◆ Task statement
Use the email on XML errata to answer these:
(a) Which three strings does Rule [14] say character data cannot contain?
(b) What content spec can be viewed as both a unary choice and a unary seq?
(c) Which two people are said to have been known to disagree?

◆ Provided passage
________________________
Re: XML errata

At 05:43 PM 10/22/99 +0800, anne brueggemann-klein wrote:
>Hi Tim, Michael, or whoever else is reading this,

Hi Anne, Hi Derick!

>  1. The 4th paragraph of section 2.4 says that , in the content of elements,
>     character data is any string of characters which does not contain the start-delimiter
>     of any markup. Rule [14] for Character Data, however, says that character data
>     cannot contain '<', '&', nor ']]>'. The latter is excluded from CDATA section,
>     but should be allowed in "normal" character data, shouldn't it?

No, it's explicitly excluded.  I'm pretty sure we inherited this from SGML
and had to have it to retain compatibility.  It's also generally good 
practice (unlike some other things we inherited from SGML).

>  2. The grammar of XML is ambiguous in rules [47]-[50], because the children
>     content spec (XXX) can be viewed as a unary choice and a unary seq.

Right.  This is a known erratum and will show up when the list is
updated.

>I've enjoyed reading the spec very much. Especially, I am much relieved at the simple way
>XML handles white space. But it raises a question: Is that compatible with SGML?
>I'm sure this question has come up before, so I am hoping for a 'canned' answer
>that won't cause you too much trouble...

That's a good question, and I think we're OK because it turns out that
nobody understands what SGML's rules really are.  E.g. James Clark and
Charles Goldfarb have been known to disagree.  Charles says "white
space caused by markup is ignored" but it is devilishly difficult to
write down in a comprehensible, computable way what "caused by markup"
means (we think they really meant "caused by prettyprinting" but that's
not what it said).  The XML committee tried to find some simple rules but 
couldn't.  So we officially concluded that no white space was in any 
meaningful sense "caused by markup" and we claim we're conforming to 8879.  
Charles and the SGML community grumbled a bit initially but have reconciled 
themselves, among other things at least people can understand the XML rules! 
-Tim

Received on Friday, 22 October 1999 12:42:40 UTC
________________________
◆ Data supplied
crystal	system	theory	remark	core-level C 1s binding-energy shift (relative to C bonded to 3 H and C in gaseous InEt3) [eV]	initial-state part of the C 1s shift (relative to C bonded to 3 H and C in gaseous InEt3) [eV]	final-state (screening) part of the C 1s shift (relative to C bonded to 3 H and C in gaseous InEt3) [eV]
low-cristobalite SiO2 (101) facet terminated by single silanols at 4.9/nm²	C atom (bonded to 3 H and C; 2.3 Å above the adsorbate-free surface's top heavy atom) of intact adsorbed InEt3, θ = 0.61 nm⁻²	r2SCAN ΔSCF on r2SCAN+rVV10 geometries	not checked against measurements	-0.28	0.37	-0.65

First-principles data

Crystal	Space group	Case	Functional	Cell volume per atom [Å3/atom]	lab value
WMo3S8	Pmm2	+0.75% biaxial strain in the (010) plane	rev-vdW-DF2	18.1	-
forsterite (Mg2SiO4)	Pnma	+0.8% uniaxial strain along [100]	SevenNet-0 (machine-learned potential)	10.8	unstrained Mg2SiO4 (Pnma): volume = 10.37 Å³/atom (295 K, diffraction)
carbon dioxide (CO2)	P42/mnm, No. 136	-	DFT-PBEsol	9.0	CO2 (Pa-3): volume = 14.82 Å³/atom (150 K, diffraction)
Ga4AlN5	I-4m2	-0.75% biaxial strain in the (100) plane	SevenNet-l3i5 (machine-learned potential)	11.4	-
CaI2	Pnnm	+0.8% uniaxial strain along [010]	DFT-r2SCAN	41.8	-
wurtzite aluminum phosphide	P63mc, No. 186	-	RPBE+D3	20.6	-
NiPt2CoSi2	R3m, No. 160	at 20 GPa	rev-vdW-DF2	12.7	-
ZrSeTe	P63mc	-	rev-vdW-DF2	28.0	-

Sc2InAl3N6 [P-3m1] was studied in GAM, where its hole mass (harmonic mean over directions) equals 0.645 m_e, its shear modulus (Hill average) equals 114.9 GPa, its Young's modulus (Hill average) equals 289.4 GPa, its elastic constant C11 equals 388.9 GPa and its elastic constant C12 equals 129.1 GPa.
Within r2SCAN meta-GGA, BeCd6SeTe6 [R3m] is found to have a hole mass (harmonic mean over directions) of 0.295 m_e.
Within rev-vdW-DF2, In3GaAl2N6 [P3m1] is found to have a hole mass (harmonic mean over directions) of 0.301 m_e.
InGaAlP3 [Pmm2] was studied in PBEsol+D3(BJ), where its hole mass (harmonic mean over directions) equals 0.255 m_e.
Na2HOBr [P21/m] was studied in mTASK (remark: doubtful), where its hole mass (harmonic mean over directions) equals 1.389 m_e.
Within AM05, Al8P7As [F-43m] is found to have a hole mass (harmonic mean over directions) of 0.328 m_e.
LuScInF7 [Amm2] was studied in SG4, where its hole mass (harmonic mean over directions) equals 3.404 m_e.
Sr4PBiO [I4mm] was studied in DFT-LDA (remark: doubtful), where its hole mass (harmonic mean over directions) equals 0.270 m_e.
________________________
◆ Task solution
(a) '<', '&' and ']]>'
(b) The children content spec (XXX)
(c) James Clark and Charles Goldfarb